Don’t hiit it all winter
Lately, it seems everyone’s obsession in cycling circles is maximal power, as if cycling only consisted of maximal efforts up the hill on the local club ride. What riders forget about is all the time and pedalling it takes to get to the hill.
This focus on maximal power has come into fashion with the introduction of high-intensity interval training (hiit). Research shows that doing hiit training can improve your maximal and endurance abilities, so now many cyclists think we should train this way all the time. While hiit does play a part in a proper training program, it is only a small one. Having a high capacity to do training, or an impressive maximal wattage, isn’t a good indicator of how you will perform outdoors.
Cycling events and weekend club rides tend to be multihour endeavours, often being in excess of three hours or more. What becomes important in this scenario is what kind of work you can do in an aerobic capacity – what your tempo ability is – and your body’s ability to use its various fuels. Your body burns carbohydrate (sugar) or fat on a ride. Most riders can only store about 2,000 calories of carbohydrate, however, even the skinniest of riders have an almost limitless store of fat available.
When you ride at or below your tempo heart rate, which is 80–83 per cent of your maximal heart rate, your body is burning fat primarily, with a little bit of sugar, as its fuel source. Anything above this heart rate and the mix starts to change, with sugar becoming the primary fuel. The harder the effort, the more sugar you need in order to do it. You need sugar to jam with the best when the time comes.
Now let’s consider what is happening when you are doing your club ride after a winter of “hard” training. You have spent a lot of time training at threshold and doing work. Your maximal power has increased slightly. But what we want to know is how strong your tempo ability is relative to this maximal power. Typically at our gym, we would say that your tempo power needs to be at 75–80 per cent of your maximal power in order to be in balance. If your tempo ability isn’t very strong – even though you can push out a big maximal wattage number – your heart rate will likely be above the 83 per cent ceiling of the fatburning, tempo zone when you are riding in the group. A high heart rate means that while you are riding in the group, you are burning mainly sugar as a fuel source. Do this long enough, say during the time it takes to get to the point on the ride where everyone likes to jam, and you won’t have any sugar left to burn as a fuel source. You won’t be able to keep up and will be left wondering why the other riders are better.
A simple explanation is that the stronger riders likely have a better tempo ability as a percentage of their maximal power. While riding in the group, they can ride below the 83 per cent heart rate ceiling for tempo, burning primarily fat as their fuel source and saving the sugar for when it matters. Interestingly, their maximal power may be lower than yours. Yet, when they get to the jam session, despite having a lower maximal power number, they are able to ride fast because they still have sugar left in their systems.

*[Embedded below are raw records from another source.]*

First-principles data

Task: estimate the transition-state theory on HSE06-D3(BJ)//r2SCAN+rVV10 result for the reaction Mo(CO)6 → Mo(CO)5* + CO at a full inhibitor layer of trimethoxy(phenyl)silane (bound by SiPh(OMe)3 + H* → SiC8H11O2* + CH4O; 2.1 per nm²) on amorphous SiO2 with 4.1 OH per nm² (1.45 nm² cell, gas at 10 Pa) (remark: not checked against measurements; from a constrained structure, not a true saddle; one patch of a glass that a learned potential made; the slab has a lower form; with estimated vibrations).
Answer: log10 of the net rate per site in s⁻¹ at 150 °C, for this reaction in the absence of competing ones -17.8, log10 of the net rate per site in s⁻¹ at 250 °C, for this reaction in the absence of competing ones -14.5 and log10 of the net rate per site in s⁻¹ at 350 °C, for this reaction in the absence of competing ones -12.2

Task: estimate the transition-state theory on HSE06-D3(BJ)//r2SCAN+rVV10 result for the reaction N-[C2H6ClSi]* + MoO2Cl2 → N-MoOCl2(O[C2H6ClSi])* at a full inhibitor layer of dichlorodimethylsilane (bound by SiMe2Cl2 + H* → SiC2H6Cl* + HCl; 2.6 per nm²) on NH2/NH-terminated amorphous Si3N4 (4.3 NH2/nm², 4.3 NH/nm²) (at a gas pressure of 10 Pa, in a 1.16 nm² simulation cell) (remark: not checked against measurements; an unconfirmed saddle; its edge-sharing tetrahedra may be unusually reactive; one patch of a glass that a learned potential made; the slab has a lower form; with estimated vibrations).
Answer: log10 of the net rate per site in s⁻¹ at 250 °C, for this reaction in the absence of competing ones -16.7, log10 of the net rate per site in s⁻¹ at 400 °C, for this reaction in the absence of competing ones -13.4 and log10 of the net rate per site in s⁻¹ at 550 °C, for this reaction in the absence of competing ones -11.3

Q: What does transition-state theory on optB88-vdW//r2SCAN+rVV10 give for the reaction [C6H4N3]* + MoO2Cl2 → Cl* + [C6H4N3]MoO2Cl at a full inhibitor layer of benzotriazole (bound by benzotriazole + OH* → C6H4N3* + H2O; 3.6 per nm²), less one molecule per cell, on a-Al2O3 with an OH site density of 7.2 sites/nm² (at a gas pressure of 10 Pa, in a 1.11 nm² simulation cell) (remark: not checked against measurements; from a constrained structure, not a true saddle; one patch of a glass that a learned potential made; the slab has a lower form; with estimated vibrations)?
A: The log10 of the net rate per site in s⁻¹ at 250 °C, for this reaction in the absence of competing ones is -6.0, the log10 of the net rate per site in s⁻¹ at 400 °C, for this reaction in the absence of competing ones is -4.9 and the log10 of the net rate per site in s⁻¹ at 550 °C, for this reaction in the absence of competing ones is -4.2.

Q: What does transition-state theory on optB88-vdW//r2SCAN+rVV10 give for the reaction Al(iBu)3 → C12H26Al* + H* (by C-H scission; Al(iBu)3 = triisobutylaluminium) on bare W(110) slab (at a gas pressure of 10 Pa, in a 1.48 nm² simulation cell) (remark: r2SCAN+rVV10 missed its lab check on sticking probabilities; with estimated vibrations)?
A: The log10 of the net rate per site in s⁻¹ at 150 °C, for this reaction in the absence of competing ones is 4.3, the log10 of the net rate per site in s⁻¹ at 250 °C, for this reaction in the absence of competing ones is 4.2, the log10 of the net rate per site in s⁻¹ at 350 °C, for this reaction in the absence of competing ones is 4.2 and the log10 of the net rate per site in s⁻¹ at 450 °C, for this reaction in the absence of competing ones is 4.1.

Q: What does transition-state theory on rev-vdW-DF2//r2SCAN+rVV10 give for the reaction [C4H9S]* + Hf(NMe2)4 → NMe2* + [C4H9S]Hf(NMe2)3 (Hf(NMe2)4 = tetrakis(dimethylamido)hafnium) at a full inhibitor layer of butanethiol (bound by BuSH → C4H9S* + ½ H2; 5.7 per nm²) on bare Ru(0001) slab (at a gas pressure of 10 Pa, in a 1.57 nm² simulation cell) (remark: not checked against measurements; a surface atom is drawn up, over an unknown barrier; an inhibitor lifts off the surface, over an unknown barrier; from a constrained structure, not a true saddle; the final products' energy is unknown; with estimated vibrations)?
A: The log10 of the net rate per site in s⁻¹ at 150 °C, for this reaction in the absence of competing ones is -66.6, the log10 of the net rate per site in s⁻¹ at 250 °C, for this reaction in the absence of competing ones is -55.1 and the log10 of the net rate per site in s⁻¹ at 350 °C, for this reaction in the absence of competing ones is -47.3.

Task: estimate the transition-state theory on optB88-vdW//r2SCAN+rVV10 result for the reaction Ru(tmm)(CO)3 → Ru(tmm)(CO)2* + CO* (Ru(tmm)(CO)3 = tricarbonyl(trimethylenemethane)ruthenium) at a full inhibitor layer of thiophene (bound by thiophene → C4H3S* + ½ H2; 3.9 per nm²) on bare TiN(100) (1.78 nm² cell, gas at 10 Pa) (remark: not checked against measurements; from a constrained structure, not a true saddle; its electronic state is in doubt; other bonds change too; the product can fall back, so it assumes a further step that takes 1 s; the top may be a constrained point on the way into the layer; with estimated vibrations).
Answer: log10 of the net rate per site in s⁻¹ at 150 °C, for this reaction in the absence of competing ones -21.5, log10 of the net rate per site in s⁻¹ at 250 °C, for this reaction in the absence of competing ones -20.0 and log10 of the net rate per site in s⁻¹ at 350 °C, for this reaction in the absence of competing ones -19.0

We aren’t saying that isn’t important. This type of effort is what can determine making the split on the group ride or the race-winning move. But you still need an aerobic system to get to the point in your ride to make the big effort. You need to get there with sugar to burn. Making sure that your aerobic system is adequately developed is the way to do this.
“Your tempo power needs to be at 75–80 per cent of your maximal power in order to be in balance.”